Fear 2: Bank of America's Book Value is Overstated by $100-200 Billion
According to Bank of America's 10-Q, Tangible Book Value is around $12.65 a share. This is excluding intangible assets such as goodwill. I guess ZeroHedge, and has-been trader/criminal, Henry Bloget, know more than Bank of America's auditors and management. Not likely.
Fear 3: Bank of America Has Huge Sovereign Exposure to the PIIGS
Again, lets go into Bank of America's 10-Q and get the facts, not conjectures and theories based on emotions and opinions. Page 106 shows that total sovereign exposure is a mere $119 million (after applying CDS that Bank of America bought to protect itself from losses).
Fear 4: Bank of America's CDS are at 395 bps Bankruptcy is Days Away.
I don't know if the CDS spike is due to the stock price decline or vice versa, but Bank of America is not going bankrupt anytime soon. According to its 10-Q, Bank of America has cash and cash equivalents equal to $119 billion, $20 billion in liquid short term investments, and trading assets outnumber trading liabilities by around $75 billion. To top it off, Bank of America has enough cash to payoff all of its short-term debt today, and still service it's long-term debt.
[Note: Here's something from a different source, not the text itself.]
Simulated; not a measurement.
{"formula": "Sc7Co2S2", "space_group": "Imm2", "property": "relaxed structure and formation energy", "method": {"name": "r²SCAN", "program": "our DFT code", "known_error": "On alloys and other crystals with few anions or none in our tests, it missed measured formation enthalpies by 0.05 eV per atom and volumes by 1.5% on average. Its competing phases and elements may have used any of our builds. Put on one zero, their energies agreed within 0.13 meV per atom in nine of ten, but about one magnetic run in fifty ended in another state."}, "notes": ["A learned potential took the relaxation's first steps, and DFT finished it. No distortion of lower symmetry was looked for, except any that an order of spins or orbitals brings, so the crystal may be unstable against one.", "The hull is built from a list of measured and predicted phases of these elements, in the same method. Most of those were relaxed by a learned potential and then loosely by DFT, which in a few left the potential's cell as it was.", "In our tests the cohesive energies of 22 transition metals missed by 0.4 eV per atom on average, and a compound carries its elements' errors in proportion.", "The states at the Fermi level are averaged over about 0.1 eV.", "A label such as Sc1 counts that element's sites, in the structure's order.", "Our list of phases has no other structure of this formula, so none was compared."], "values": {"formation_energy_eV_per_atom": -0.865, "energy_above_hull_meV_per_atom": 15, "cohesive_energy_eV_per_atom": 4.82, "band_gap_eV": 0.0, "states_at_fermi_level_per_eV_per_atom": 0.58, "unenhanced_sommerfeld_coefficient_mJ_per_K2_per_mol_of_atoms": 1.38, "density_g_per_cm3": 4.07, "volume_Å3_per_atom": 18.43, "magnetic_order": "none", "dimensions_of_bonding": 3, "is_polar": true, "nearest_neighbours_Å": {"Sc–Co": 2.51, "Sc–S": 2.67}, "neighbours": {"Sc1": "3 S (2 at 2.74 and 1 at 2.92 Å), 10 Sc (4 at 3.24, 4 at 3.30 and 2 at 3.52 Å) and 2 Co at 3.29 Å", "Sc2": "2 Co at 2.61 Å, 3 S (1 at 2.67 and 2 at 2.76 Å) and 9 Sc at 3.11 to 3.55 Å", "Sc3": "3 Co (2 at 2.51 and 1 at 2.79 Å), 1 S at 2.74 Å and 10 Sc at 3.11 to 3.52 Å", "Sc4": "3 Co (2 at 2.68 and 1 at 3.25 Å), 2 S at 2.69 Å and 10 Sc at 3.18 to 3.55 Å", "Co": "9 Sc (7 at 2.51 to 2.79 and 2 at 3.25 to 3.29 Å)", "S1": "7 Sc (2 at 2.67, 4 at 2.69 and 1 at 2.92 Å)", "S2": "8 Sc (4 at 2.74 and 4 at 2.76 Å)"}, "shortest_distances_of_other_pairs_Å": {"Co–Co": 3.52}, "lowest_mixture_of_other_formulas": [{"formula": "ScCo", "space_group": "Pm-3m", "share_of_atoms": 0.364, "formation_energy_eV_per_atom": -0.295, "structure_is_from": "the Materials Project"}, {"formula": "ScS", "space_group": "P6_3/mmc", "share_of_atoms": 0.364, "formation_energy_eV_per_atom": -2.123, "structure_is_by_analogy": true}, {"formula": "Sc", "share_of_atoms": 0.273}], "energy_above_that_mixture_meV_per_atom": 15}, "structure": {"cell": {"a": 3.524, "b": 13.634, "c": 8.438}, "sites": [["Sc", "2a", 0, 0, 0], ["Sc", "4d", 0, 0.1218, 0.4065], ["Sc", "4d", 0, 0.3153, 0.6209], ["Sc", "4d", 0, 0.3641, 0.2525], ["Co", "4d", 0, 0.237, 0.9264], ["S", "2a", 0, 0, 0.6544], ["S", "2b", 0, 0.5, 0.7491]], "relaxed_in": "r²SCAN", "before_relaxation": {"source": "a guess, made by putting other elements into another crystal's structure, and relaxing or resizing it with learned potentials", "space_group": "Imm2", "cell": {"a": 3.498, "b": 13.811, "c": 8.454}, "sites": [["Sc", "2a", 0, 0, 0], ["Sc", "4d", 0, 0.121, 0.4074], ["Sc", "4d", 0, 0.3153, 0.6191], ["Sc", "4d", 0, 0.365, 0.2537], ["Co", "4d", 0, 0.2402, 0.919], ["S", "2a", 0, 0, 0.6563], ["S", "2b", 0, 0.5, 0.7458]]}}, "repeats": [{"of": "relaxation and ground state", "report": ["VASP relaxed Sc₇Co₂S₂ again in r²SCAN, from our DFT code's structure but with its own starting spins, with VASP's own PAW files and energies of the elements. Our DFT code's values are in brackets.", "It has space group Imm2, with a = 3.523 Å (3.524 Å), b = 13.640 Å (13.634 Å), c = 8.436 Å (8.438 Å), and no atom shifted by more than 0.004 Å within the cell.", "Formation energy: −0.863 eV per atom (−0.865).", "Volume: 18.42 Å³ per atom (18.43).", "Gap: 0.00 eV (0.00)."], "run_times": {"this_calculation": ["The learned potential PET-OMat, finite-difference Hessian to precondition DFT's relaxation, 4 runs: from 8 s (11 atoms) to 15 s (22 atoms) on 4 vCPUs (AMD EPYC), summing to 49 s."]}}], "notes_on_the_results": {"notes": ["Through its 1 to 3 S, each Sc shares a face with 0 to 1 Sc, edges with 0 to 2 Sc, and corners with 7 to 16 Sc (Sc–S–Sc 69 to 144°). That count leaves out Co.", "The formation energy is relative to hcp Sc (ferromagnetic in r²SCAN, unlike the real metal; the moments lower that metal by about 40 meV per Sc atom), ferromagnetic fcc Co (lower in r²SCAN than its usual form) and orthorhombic S₈.", "The relaxed crystal is itself among the listed phases, one built by analogy with a form of Sc₇Co₂Te₂.", "No lower state came from starting with parallel or opposed spins. The first, coarse run had moments, which died in the relaxation."]}, "run_times": {"relaxation_and_ground_state": ["The learned potential PET-OMat, first guess at the structure, which DFT may not use (11 atoms): 8 s on 4 vCPUs (AMD EPYC).", "Our DFT code, r²SCAN single point, 8 runs (11 atoms): from 24 s (225 k-points, light settings) to 64 s (225 k-points, spin-polarised, light settings) on 4 vCPUs (AMD EPYC), summing to 5.8 min.", "Our DFT code, r²SCAN single point, 5 runs (spin-polarised, light settings): from 21 s (11 atoms, 225 k-points) to 65 s (22 atoms, 144 k-points) on 16 vCPUs (AMD EPYC), summing to 4.5 min.", "Our DFT code, r²SCAN relaxation, 2 runs (11 atoms, 216 k-points, spin-polarised, 6 steps): 42 to 56 s each on 16 vCPUs (AMD EPYC).", "Our DFT code, r²SCAN single point with band energies (11 atoms, 225 k-points, bands at 205 k-points): 20 s on 16 vCPUs (AMD EPYC).", "Together these used 2.1 vCPU-hours."]}}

I am not saying there is no risk associated with Bank of America. Check my research, and make your own decision. This stock is ruled by headlines and fear, plain and simple. Analysts keep saying that the market believes they need to raise more capital, but the market is not always right. I think that it is quite possible for BAC to drop to $5/share in the short term, but it is a great long-term investment for a brave value investor. Stop listening to the headlines and fearmongers, don't follow the herd, do the research, and make your own decision.